At the Fort Lauderdale International Boat Show in October, Townsend Bay Marine (TBM) and Lürssen Yachts formally
announced the business relationship that the companies forged quietly several months ago, when Lürssen became the majority shareholder in the Port Townsend
, Washington-based shipyard. In addition to allowing the two firms to share technical expertise and resources, the alliance adds a composite shipbuilding component to Lürssen's unparalleled capabilities as well as providing customers with worldwide resources.
In business for more than 125 years, Lürssen (www.lurssen.com) specializes in vessels up to 160 meters in length. Services include design, engineering, construction, repair and logistics as well as a complete training program. Technological and innovative skills are continually being developed as a result of the challenge posed by building specialized vessels, such as yachts, military craft and ships used for scientific research.

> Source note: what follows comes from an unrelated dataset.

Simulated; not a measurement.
{"formula": "Ce2Mg17Ru4", "space_group": "I-42m", "property": "orbital make-up of the electronic states", "method": {"name": "r²SCAN, with Löwdin's projections of the states", "program": "our DFT code", "known_error": "In our tests on 61 crystals, our DFT code and VASP agreed within 0.05 eV on a centre and 1 point on a share nine times in ten, but another choice of orbitals often changes a share by 10 to 60% of itself, and typically moves a centre by 0.1 eV, or by 0.3 for an early metal's d and 0.7 for a metal's p."}, "notes": ["Our DFT code projects the states on free atoms' orbitals, made orthogonal by Löwdin's method, and our own script averages over energy, so counts and shares are approximate.", "A shell's centre is the mean energy of the middle 80% of its filled states, over all its element's atoms, and its marks are the means around their 10% and 90% points. Its count includes its share of the bonds, so a formally empty shell has one too.", "Energies are from the Fermi level, and states are counted down to −12 eV, or −17 for Ce 5d. A shell may have gaps between its marks, so its centre is a mean and needn't be a level. Weight in a distant band can pull a mark far out, and the centre too.", "Densities of states are of both spins, and are converged to about 5%, except beside narrow peaks and in dips. Those at the Fermi level are averaged over about 0.1 eV, so beside a steep edge they take in its tail.", "The d shell of Ce is wide enough to take in part of the neighbours' states, so its weight in the filled states and at the Fermi level can be too high.", "These states are calculated without spin–orbit coupling, which would split Ce 4f.", "The remaining notes are on the crystal's structure and ground state.", "r²SCAN leaves the 4f electron of trivalent Ce at the Fermi level, which can make an insulator a metal. A partly filled 4f shell has several states in r²SCAN, and a calculation can end in one that is up to 0.1 eV per atom above the lowest."], "caution": "Some of these results are doubtful; see the notes after them.", "values": {"filled_shells": {"Ce 5d": {"electrons_per_atom": 3.0, "centre_eV": -2.71, "lower_mark_eV": -3.9, "upper_mark_eV": -0.6}, "Ce 4f": {"electrons_per_atom": 1.3, "centre_eV": -1.57, "lower_mark_eV": -2.6, "upper_mark_eV": -0.3}, "Ru 4d": {"electrons_per_atom": 7.8, "centre_eV": -2.31, "lower_mark_eV": -3.5, "upper_mark_eV": -1.2}}, "states_at_the_fermi_level_per_eV_per_atom": 0.44, "mean_states_per_eV_per_atom_in_ranges_from_the_fermi_level": {"−1.5 to 0 eV": 0.5, "−0.3 to 0 eV": 0.45, "0 to 0.3 eV": 0.37, "0 to 1.5 eV": 0.82}, "shares_at_the_fermi_level_percent": {"Ru 4d": 14, "Ce 4f": 9, "Ce 5d": 9, "the rest": 68}, "states_at_the_fermi_level_per_eV_per_atom_of_its_element": {"Ce 5d": 0.46, "Ce 4f": 0.48, "Ru 4d": 0.35}}, "structure": {"cell": {"a": 9.832, "c": 10.036}, "sites": [["Ce", "4e", 0, 0, 0.3545], ["Mg", "2a", 0, 0, 0], ["Mg", "8g", 0.3264, 0, 0.5], ["Mg", "8i", 0.2163, 0.2163, 0.0691], ["Mg", "16j", 0.0538, 0.2973, 0.8106], ["Ru", "8i", 0.1627, 0.1627, 0.3353]], "relaxed_in": "r²SCAN", "starting_structure": "a calculated one from the Materials Project"}, "ground_state": {"method": "r²SCAN", "program": "our DFT code", "energy_above_hull_meV_per_atom": 0, "magnetic_order": "none"}, "notes_on_the_results": {"notes": ["Within 1.5 eV of the Fermi level the density of states, per eV and atom and averaged over about 0.1 eV, is highest (1.70) at +1.35 eV. Within 1.5 eV of the Fermi level it is lowest (0.28) at +0.45 eV.", "The rest of the states lies in shells that aren't named, such as most elements' outer s, or in no orbital, as between the atoms. At the Fermi level it is so large that the named shells are a poor description. Most metals' empty p shells aren't projected on, so their neighbours' counts and shares take in part of that weight."]}, "run_times": {"this_property": ["Our DFT code, r²SCAN single point with density of states (23 atoms, 5×5×5 k-mesh, 10×10×10 k-mesh for the density of states): 1.7 min on 16 vCPUs (AMD EPYC)."]}}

TBM is a new company whose management and staff have been involved with some of the finest composite boats built in the Pacific Northwest. The company has the capability to build strong, light, sail and power vessels from 50 to 150 feet, using 3D modeling for design and 5-axis CNC cutting-from vendors such as Janicki Machine Design-to produce flawless custom and production tooling. Traditional skills combined with the appropriate application of the latest technologies enable TBM to maintain a very high degree of precision in building and assembling the large and complex components that comprise a modern composite yacht. TBM's staff are experts in yacht refit, repair and maintenance, offering customers careful attention to service and complete accountability. The shipyard's ability to house a 150-foot vessel and the Pacific Northwest location, on the way to such spectacular cruising grounds as Alaska's Glacier Bay and the "Supernatural British Columbia" coastline, make TBM
an ideal choice for this type of work. The company's facilities encompass 35,000 square feet of heated workspace in three adjoining buildings located within the Port of Port Townsend, a deep-draft facility comprehensively permitted for marine work and serviced by three Travelifts in 60-ton, 70-ton and 300-ton capacities. Shops include both heated floors and heated make-up air and ventilation systems to provide the temperature control required for composite construction, painting and refit. The two main assembly buildings are fitted with five-ton and ten-ton overhead cranes, vacuum and compressed air systems; the third building includes a secure warehouse.